Groundbreaking entrepreneur, Martha Matilda Harper became a servant at seven years of age and spent twenty-two years in domestic service in Canada. She immigrated to Rochester, New York at age thirty-five and continued in service for three more years.
Encouraged by Susan B. Anthony and her activist circle, Harper struck out on her own, opening the area’s first public hair care salon. Harper was a marketing innovator. Using her own floor length hair as a demonstration tool, she focused on customer comfort and individualized consultation. She employed only former servant women, produced her own natural hair care products and developed her own hair and skin care methods. She used only naturally occurring substances and refused the new chemical dyes and synthetic permanents.
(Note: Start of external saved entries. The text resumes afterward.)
Computed values

When IrNiAg5 in Cm is calculated with r2SCAN, the heat of formation is 0.30 eV per atom.
We ran r2SCAN+D3(BJ)-ATM on Si substituting for B (site 2 of 2) in CuB4O7 in Cmcm (1 in 16) and found that its net μ_spin per cell is 3 μB and its largest single-site spin moment (m_max) is 0.600 μB.
We ran AM05 on Pb substituting for Ga in LaGa2 in Fd-3m (6.25% Pb) and found that its density of states N(E) averaged over approximately EF ± 0.4 eV is 0.619 states/eV per atom.
When the Li5N4Re (010) surface in Pmmn (slab thickness = 6.7 Å) is calculated with r2SCAN (remark: doubtful: it includes the strain energy of another functional's geometry), the γ_surf is 1.05 J/m2.
We ran LDA on the Cu5Ta (110) surface in P4/mmm (slab thickness = 7.7 Å) and found that its density of states N(E) averaged over approximately EF ± 0.2 eV is 0.610 states/eV per atom.
When BaO2Zn in Cmcm is calculated with r2SCAN, the lattice constant a is 3.478 Å, the b is 11.98 Å and the lattice parameter c is 5.946 Å.
We ran PBEsol on titanium at the zirconium position (Ti_{Zr}) (next to 3 N) in CNZr3 in R3m (1 out of 21) and found that its energy of substitution is 0.14 eV.
We ran r2SCAN on Co substituting for Li (site 1 of 3) in Li7TaO6 in R3 (1 in 14) and found that its energy of substitution is 3.67 eV.
When AgPt2Te3 in P-3m1 is calculated with MACE-MPA-0 (machine-learned potential), the average volume per atom is 25.0 Å3/atom.
We ran MS1 on a neutral interstitial carbon atom (C_{i}) in Ca6NbO8 in I4/mmm (supercell size: 30 atoms, reference: pure elements) (remark: doubtful: it includes the strain energy of another functional's geometry) and found that its ΔEf is 1.07 eV.
We ran PET-OMat-S (machine-learned potential) on Au6In2Sn in C2/m and found that its lowest optical-branch frequency at the BZ center (negative for an imaginary mode) is 13.82 cm^-1.
We ran MACE-MPA-0 (machine-learned potential) on the Al2O6Sr3 (101) surface in I4/mmm (slab thickness = 11.0 Å) and found that its γ_surf is 0.84 J/m2.
We ran BEEF-vdW on a 2D slab of Cl6HgIr in C2 (layer number N = 1) (remark: doubtful: the average over energy may be far from the value at the Fermi level itself, and can even change the other way) and found that its density of states N(E) averaged over approximately EF ± 0.2 eV is 0.740 states/eV per atom.
When a (101)-oriented film of Rh2SnY3 (~10 Å thick, indexed on the ordered crystal's axes) is calculated with HSE06, the density of states N(E) averaged over approximately EF ± 0.2 eV is 0.421 states/eV per atom.
When the (100) surface of Y5Bi4Se in I4/m (4.8 Å film) is calculated with HSE06, the density of states N(E) averaged over approximately EF ± 0.2 eV is 0.458 states/eV per atom.
We ran r2SCAN on Ca4CoMnO12Ta2 in P-1 and found that its average distance d_avg from Co to the 6 nearest atoms is 2.065 Å.
We ran r2SCAN+SOC on a neutral missing calcium atom (v_{Ca}) (site 2 of 2) in As2Ca3P in P-62m (supercell size: 36 atoms, reference: pure elements) (remark: doubtful: it includes the strain energy of another functional's geometry) and found that its ΔEf is 4.34 eV.
When Cl2PtS2 in C2/m is calculated with SevenNet-l3i5+D3(BJ) (machine-learned potential) (remark: doubtful: it relaxed to a cell whose proportions differ from the given one's by over 8%), the average volume per atom is 20.8 Å3/atom.
When Al6AuBa in P4/mmm is calculated with HSE12s+SOC, the density of states N(E) averaged over approximately EF ± 0.4 eV is 0.229 states/eV per atom.
We ran PBEsol on FeIr6Ta in Pmma (remark: not the ground state) and found that its density of states N(E) averaged over approximately EF ± 0.4 eV is 0.787 states/eV per atom, its degree of spin polarisation around EF is 9.92 % and its largest single-site spin moment (m_max) is 2.801 μB.
We ran PET-OMat-S (machine-learned potential) on ruthenium at the gallium position (Ru_{Ga}) in Heusler Co2GaMn in Fm-3m (1 out of 8) and found that its energy of substitution is 1.85 eV.
We ran LDA on a (11-20) film of BaRhCu2 (about 8 Å thick (on the ordered crystal's own axes), with Ni for the outermost Cu) and found that its net magnetic moment μ is 0.04 μ_B/atom.
We ran r2SCAN on copper at the iron position (Cu_{Fe}) in Fe2Nb in Fd-3m (1 out of 16) and found that its density of states N(E) averaged over approximately EF ± 0.4 eV is 1.078 states/eV per atom, its degree of spin polarisation around EF is 20.18 % and its largest single-site spin moment (m_max) is 2.490 μB.
We ran EV93 on Co3Fe2Ni2Pt in Cmmm and found that its net magnetic moment μ is 1.56 μ_B/atom.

Harper launched a new business model, which is today known as retail franchising. In thirty years, there were over 500 franchised Harper shops worldwide. Harper customers included royalty, prime ministers, social reformers, men, and women.
The franchised Harper shops were a powerful economic innovation that changed the realities of poor women’s lives. Hundreds of women
became owners, purchasing a Harper shop through her flexible financing. Thousands of women trained and worked in the Harper network. Harper was customer focused. She invented the reclining shampoo chair that is found in salons worldwide. Harper offered scalp massages and other relaxation services and provided childcare and evening hours. Flextime, profit sharing, and paid personal time off were employment practices Harper introduced. Harper employees were trained to assure consistency and high-quality service.
She was recognized in her time as a successful businessperson and became the first woman member of the Rochester Chamber of Commerce. Harper is now acknowledged as a model for such beauty industry women entrepreneurs as: Madam C.J. Walker, Elizabeth Arden, Helena
Rubinstein, Estee Lauder, and Anita Roddick. She created a franchising system and built a model that included centralized management, quality control, independent operators, and wider opportunities for women.